Resistance to the arrival of outsiders, all of whom apparently paid the kingpin in the racket for a space at the TRA, was organised under the Western Cape banner of shackdwellers’ movement Abahlali baseMjondolo. (Read the organisation’s 2012 press statement about Langa TRA corruption.)

Ketani and other members of the movement used to form human chains to stop trucks from bringing new arrivals to settle illegally. But she sympathises with those who were duped.

“We have nothing against them, our issue lies with [the corrupt community leader] and the police who refuse to investigate these things properly. Even now, I am fearing for my life. But I carry on because we see daily that poor people are being robbed. They are desperate for a place to stay, so they are easily lied to and exploited,” she says.

“Will I really have to end up in a body bag before Langa police take this matter seriously?”

Cronies of the shack-selling syndicate openly threaten her in the TRA’s dusty alley ways by day. By night, ominous notes are slipped under her doorway and, on Wednesday last week, someone threw a molotov cocktail at her front door. Ketani had to break through her shack’s wall to usher her family to safety, before extinguishing the blaze.

The police are investigating a case of intimidation, but claim that the fraud case opened by the Mpes,was withdrawn by the complainants, a claim that Portia Mpe denies. It does not surprise her, however. She says. Langa police officers laughed her off a number of times when she tried opening the case against the man who defrauded her of R3,000.

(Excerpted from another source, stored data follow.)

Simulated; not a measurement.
{"formula": "Na2ZrBr6", "space_group": "R-3", "property": "effective masses", "method": {"name": "r²SCAN+rVV10 without spin–orbit coupling or phonons, as the bare bands' conductivity masses, averaged over each edge's carriers at 300 K", "program": "The DFT code and BoltzTraP2 26.3.1"}, "notes": ["A carrier's mass is the harmonic mean over directions.", "The distance to the next band is the least at one k-point, among the states within 0.1 eV of the edge.", "Coordinates of k are in the reciprocal axes of the conventional cell.", "The remaining notes are on the crystal's structure and ground state.", "The gap of a halide in r²SCAN+rVV10 is typically 25 to 35% too narrow, by our tests."], "caution": "Some of these results are doubtful; see the notes after them.", "structure": {"cell": {"a": 7.1, "c": 18.47}, "sites": [["Na", "6c", 0, 0, 0.3263], ["Zr", "3a", 0, 0, 0], ["Br", "18f", 0.014, 0.309, 0.0834]], "relaxed_in": "r²SCAN+rVV10", "starting_structure": "a calculated one, made by putting other elements into a structure from the Materials Project or the Crystallography Open Database and relaxing it with the learned potential PET-OMat"}, "values": {"electron_mass_mₑ": 4.6, "electron_masses_by_direction_mₑ": {"in the ab plane": 3.4, "along c": 20}, "electron_density_of_states_mass_mₑ": 9.3, "effective_density_of_conduction_states_at_300_K_per_cm3": 7.1e+20, "conduction_bottom_at": "zone-boundary point k = (0.5, 0, 0.5)", "distance_to_the_next_conduction_band_eV": 0.01, "hole_mass_mₑ": 1.2, "hole_masses_by_direction_mₑ": {"in the ab plane": 2.7, "along c": 0.58}, "hole_density_of_states_mass_mₑ": 1.5, "effective_density_of_valence_states_at_300_K_per_cm3": 4.8e+19, "valence_top_at": "Γ", "distance_to_the_next_valence_band_eV": 0.15}, "ground_state": {"method": "r²SCAN+rVV10", "program": "dft", "energy_above_hull_meV_per_atom": 0, "magnetic_order": "none"}, "notes_on_the_results": {"on_the_method": {"known_error": "We have no test on bands as narrow as its electrons', whose masses depend strongly on the functional, and whose real carriers often hop as small polarons, while in our tests the holes' masses of nine semiconductors were 13% off HSE06's."}}, "run_times": {"this_property": ["r²SCAN+rVV10 single point with band energies, 2 runs (9 atoms, 50 k-points): 10 s (bands at 25 k-points) and 13 s (bands at 40 k-points) on 4 vCPUs (Intel Xeon).", "r²SCAN+rVV10 single point with band energies, 4 runs (9 atoms, 50 k-points): from 5 s (bands at 259 k-points) to 15 s (bands at 320 k-points) on 16 vCPUs, summing to 49 s.", "BoltzTraP2, band interpolation and Boltzmann transport (9 atoms, 8 bands, 576 irreducible k-points): 24 s on 4 vCPUs (AMD EPYC).", "Together these used 16 vCPU-minutes."]}}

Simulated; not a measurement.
{"formula": "Zr(AsO4)F", "space_group": "C2/m", "property": "surface energy and band edges", "of": {"face": "(0 0 1)", "termination": "O, with As at 1.55 Å beneath it as cut"}, "method": {"name": "r²SCAN on a slab, with HSE06 for the band edges that are marked so", "program": "dft", "known_error": "In our tests on ten faces, ionisation energies were on average 0.4 eV off in HSE06 and 0.8 in r²SCAN, and up to 1.1 and 1.7 too low (MgO), and seven faces' affinities 0.3 and 0.4 eV off on average, and up to 0.9 and 1.2; the surface energy is untested."}, "notes": ["The band edges are the crystal's own, and leave out the face's states in the gap.", "The cut isn't flat, but goes round some atoms.", "The cut breaks 6.8 Zr–O (2.13 Å) bonds per nm², for the two new faces together.", "The slab is bare and stoichiometric. A learned potential (PET-OMat) chose its cut and starting positions, from which r²SCAN relaxed it, with its middle held. A reconstruction may have been missed.", "The remaining notes are on the crystal's structure and ground state.", "The gap in r²SCAN is typically 20 to 30% too narrow, by our tests."], "values": {"surface_energy_J_per_m2": 0.81, "ionisation_energy_eV": 10.37, "electron_affinity_eV": 5.18, "ionisation_energy_hse06_eV": 11.36, "electron_affinity_hse06_eV": 4.86, "gap_at_face_eV": 4.02, "filled_surface_states_above_valence_top_eV": 1.18, "tensile_surface_stress_averaged_over_directions_N_per_m": 2.5, "outer_atoms_move_out_from_slab_middle_A": {"O": 0.07}}, "structure": {"cell": {"a": 8.833, "b": 6.705, "c": 6.443, "beta": 107.53}, "sites": [["Zr", "4i", 0.2155, 0, 0.1188], ["As", "4i", 0.3501, 0, 0.7072], ["O", "4i", 0.231, 0, 0.4547], ["O", "4i", 0.4574, 0, 0.2646], ["O", "8j", 0.1956, 0.3145, 0.1406], ["F", "4i", 0.0247, 0, 0.8334]], "relaxed_in": "r²SCAN", "starting_structure": "a calculated one from the Alexandria database", "slab": {"atoms": 42, "thickness_A": 18.4, "surface_cell": {"a": 5.54, "b": 5.54, "gamma": 105.6}}}, "ground_state": {"method": "r²SCAN", "program": "dft", "energy_above_hull_meV_per_atom": 0, "magnetic_order": "none"}, "run_times": {"this_property": ["The learned potential PET-OMat, first guess at the structure, which DFT may not use (14 atoms): 10 s on 4 vCPUs (AMD EPYC).", "The learned potential PET-OMat, screening and relaxations of candidate slabs, 3 runs (at most 128 atoms): from 81 s (1 face) to 11 min (13 faces) on 16 vCPUs (AMD EPYC), summing to 14 min.", "r²SCAN relaxation in a fixed cell, 6 runs (cell with vacuum): from 13 s (42 atoms, 9 k-points, 5 steps) to 44 s (84 atoms, 6 k-points, 5 steps) on 16 vCPUs, summing to 2.5 min.", "r²SCAN single point, 6 runs (cell with vacuum): from 11 s (56 atoms, 4 k-points) to 25 s (42 atoms, 16 k-points) on 16 vCPUs, summing to 2.0 min.", "r²SCAN single point, 6 runs: from 6 s (14 atoms, 4×4×4 k-mesh) to 19 s (28 atoms, 16 k-points, cell with vacuum) on 4 vCPUs (AMD EPYC), summing to 65 s.", "r²SCAN single point with band energies, 3 runs (cell with vacuum): from 21 s (42 atoms, 16 k-points, bands at 24 k-points) to 54 s (84 atoms, 12 k-points, bands at 20 k-points) on 16 vCPUs, summing to 1.8 min.", "r²SCAN single point with band energies, 2 runs (14 atoms, bands at 1 k-point): 5 s (30 k-points) and 5 s (45 k-points) on 4 vCPUs (AMD EPYC).", "HSE06 single point with band energies (14 atoms, 30 k-points, bands at 6 k-points): 15 s on 16 vCPUs (Intel Xeon).", "HSE06 single point, 3 runs (cell with vacuum): from 33 s (28 atoms, 6 k-points) to 61 s (56 atoms, 4 k-points) on 16 vCPUs (Intel Xeon), summing to 2.2 min.", "Together these used 6.3 vCPU-hours.", "These runs were for 3 cuts of its faces together."]}}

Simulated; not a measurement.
{"formula": "CaZn2Si2", "space_group": "P4/nmm", "property": "Bader charges", "method": {"name": "r²SCAN, with Bader's analysis of the density", "program": "our DFT code", "known_error": "In our tests on over 100 crystals, our DFT code's and VASP's mean charges of an element differed by 0.01 e in the median, and by about 0.3 e at most, in perchlorates, where our DFT code's match a calculation with all the electrons."}, "notes": ["Sites are numbered by element in the order of the structure's list, and are given only where an element's atoms differ by 0.05 e or more.", "A Bader charge is not an oxidation state: in a salt it's usually smaller, and in an alloy it also counts how the atoms share the space.", "Our own script averages the atoms' charges, and gives any maximum of the density on a bond between two like atoms of a non-metal or metalloid to those atoms.", "Electrons between the atoms, as in an electride, count as an atom's unless the density has a maximum there."], "structure": {"origin_choice": 2, "cell": {"a": 4.146, "c": 10.416}, "sites": [["Ca", "2c", 0.25, 0.25, 0.2493], ["Zn", "2a", 0.75, 0.25, 0], ["Zn", "2c", 0.25, 0.25, 0.6353], ["Si", "2b", 0.75, 0.25, 0.5], ["Si", "2c", 0.25, 0.25, 0.8633]], "relaxed_in": "r²SCAN", "starting_structure": "a calculated one from the Open Quantum Materials Database"}, "values": {"mean_charges_e": {"Ca": 1.41, "Zn": -0.03, "Si": -0.67}, "charges_of_unlike_sites_e": {"Zn1": 0.09, "Zn2": -0.15, "Si1": -0.45, "Si2": -0.89}, "mean_basin_volumes_Å3": {"Ca": 13.8, "Zn": 15.9, "Si": 21.9}}, "ground_state": {"method": "r²SCAN", "program": "our DFT code", "energy_above_hull_meV_per_atom": 48, "magnetic_order": "none"}, "notes_on_the_results": {"notes": ["The remaining notes are on the crystal's structure and ground state.", "Another structure of this formula, one from the Materials Project in space group I4/mmm, lies 38 meV per atom below the crystal."]}, "run_times": {"this_property": ["Our DFT code, r²SCAN single point with Bader charges (10 atoms, 486 k-points): 29 s on 4 vCPUs (Intel Xeon)."]}}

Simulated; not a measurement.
{"formula": "AgVO3", "space_group": "P2_1/m", "property": "spin–orbit splittings at the band edges", "method": {"name": "r²SCAN with spin–orbit coupling", "program": "dft", "known_error": "In our tests on 11 semiconductors with no atom heavier than tellurium, r²SCAN's split-off energies were typically 5% under the measured ones (in Carrier and Wei, arXiv:cond-mat/0403409), while its gaps are usually too narrow, and its spin splittings have had only one test against measurement (Sakano et al., arXiv:1205.3005)."}, "notes": ["The bands, and so the gap, were made self-consistent with spin–orbit coupling, with no atom moved.", "The crystal has an inversion, which with time reversal keeps every level twofold, so no band's spins are split.", "Coordinates of k are in the reciprocal axes of the conventional cell.", "The remaining notes are on the crystal's structure and ground state.", "r²SCAN puts Cu's and Ag's filled d levels too high, so such a compound's gap is typically 0.8 to 1.5 eV too narrow, and can close."], "values": {"r²SCAN_gap_without_the_coupling_eV": 1.77, "r²SCAN_gap_with_the_coupling_eV": 1.74, "valence_top_at": "zone-boundary point k = (0.5, 0, −0.5)", "conduction_bottom_at": "near k = (0, 0.44, 0)", "valence_spin_splitting_meV": 0, "valence_spin_splitting_coefficient_α_eV_Å": 0, "conduction_spin_splitting_meV": 0, "conduction_spin_splitting_coefficient_α_eV_Å": 0}, "structure": {"cell": {"a": 5.648, "b": 3.612, "c": 7.625, "beta": 107.59}, "sites": [["Ag", "2e", 0.1247, 0.25, 0.3479], ["V", "2e", 0.4479, 0.25, 0.8265], ["O", "2e", 0.1611, 0.25, 0.6776], ["O", "2e", 0.5315, 0.25, 0.0999], ["O", "2e", 0.6558, 0.25, 0.7124]], "relaxed_in": "r²SCAN", "starting_structure": "a calculated one from the Open Quantum Materials Database"}, "ground_state": {"method": "r²SCAN", "program": "dft", "energy_above_hull_meV_per_atom": 7, "magnetic_order": "none"}, "notes_on_the_results": {"notes": ["Without the coupling, neither edge is a threefold level that lies clear of the other bands, so no split-off energy is given.", "The remaining notes are on the crystal's structure and ground state.", "The crystal lies 7 meV per atom above another structure of this formula, one from the Materials Project in space group Cm."]}, "run_times": {"this_property": ["r²SCAN+SOC single point with band energies (10 atoms, 72 k-points, with a search for the band edges over many further k-points): 10 s on 16 vCPUs (AMD EPYC)."]}}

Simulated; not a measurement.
{"formula": "Ag5ZnAl", "space_group": "Cmcm", "property": "electric field gradients and quadrupole couplings", "method": {"name": "r²SCAN", "program": "dft", "known_error": "In our tests on 74 crystals, 83 quadrupole couplings of various elements lay typically 10% from the measured ones, and within 25% four times in five, though small ones can be far off."}, "notes": ["The gradients are for atoms at rest. Vzz is the tensor's principal value of largest size. A coupling is the size of eQVzz/h, for the isotope's tabulated quadrupole moment Q (Stone, IAEA, INDC(NDS)-0833, 2021). A site's number counts its element's sites in the structure's order."], "caution": "Some of these results are doubtful; see the notes after them.", "structure": {"cell": {"a": 7.416, "b": 5.994, "c": 10.799}, "sites": [["Ag", "4c", 0, 0.0545, 0.25], ["Ag", "16h", 0.2, 0.3593, 0.1111], ["Zn", "4c", 0, 0.6337, 0.25], ["Al", "4a", 0, 0, 0]], "relaxed_in": "r²SCAN", "starting_structure": "a calculated one from the Alexandria database"}, "values": {"sites": {"Ag1": {"Vzz_1e21_V_per_m2": 2.09, "asymmetry": 0.0}, "Ag2": {"Vzz_1e21_V_per_m2": 4.25, "asymmetry": 0.68}, "Zn": {"Vzz_1e21_V_per_m2": -5.4, "asymmetry": 0.4, "isotope": "67Zn", "quadrupole_coupling_size_MHz": 15.9, "highest_NQR_line_MHz": 4.64}, "Al": {"Vzz_1e21_V_per_m2": 2.59, "asymmetry": 0.32, "Vzz_axis": "at 65° to its shortest bond (to Ag)", "isotope": "27Al", "quadrupole_coupling_size_MHz": 9.17, "highest_NQR_line_MHz": 2.7}}}, "ground_state": {"method": "r²SCAN", "program": "dft", "energy_above_hull_meV_per_atom": 66, "magnetic_order": "none"}, "notes_on_the_results": {"notes": ["By Löwdin's projections, Al's p orbital along the axis of Vzz holds 0.89 electrons, and the two across it 1.03 each on average. These counts move charge from anions to cations, so they compare only between sites with like neighbours, and to about 0.03 electron. In our tests an imbalance of under 0.2 electron followed the gradient poorly.", "At Ag1, Ag2 and Zn, a coarser mesh of k-points may change the gradient by up to a quarter, or by 0.04 × 10²¹ V/m² where it is small."]}, "run_times": {"this_property": ["r²SCAN single point with electric field gradients, 2 runs (14 atoms): 7 s (432 k-points) and 19 s (768 k-points) on 16 vCPUs (AMD EPYC).", "r²SCAN single point (14 atoms, 432 k-points): 16 s on 16 vCPUs (AMD EPYC).", "Together these used 11 vCPU-minutes."]}}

“They just said they know [the man] and that he is a good guy. I could not believe it. The cops are as corrupt as those very crooks,” she says.

This year, Ketani enlisted the help of the City’s Mayco member for Safety and Security, JP Smith. But while expressing frustration at the police’s tardiness in investigating, Smith says his hands are tied - Metro Police do not have the same investigative and arresting capacity as the police. Smith suspects that the police have purposefully neglected to investigate the fraud and intimidation properly, because the community leader implicated is politically connected.

GroundUp attempted to contact the community leader accused of being behind the shack selling syndicate. He did not return calls or respond to messages sent to his cellphone.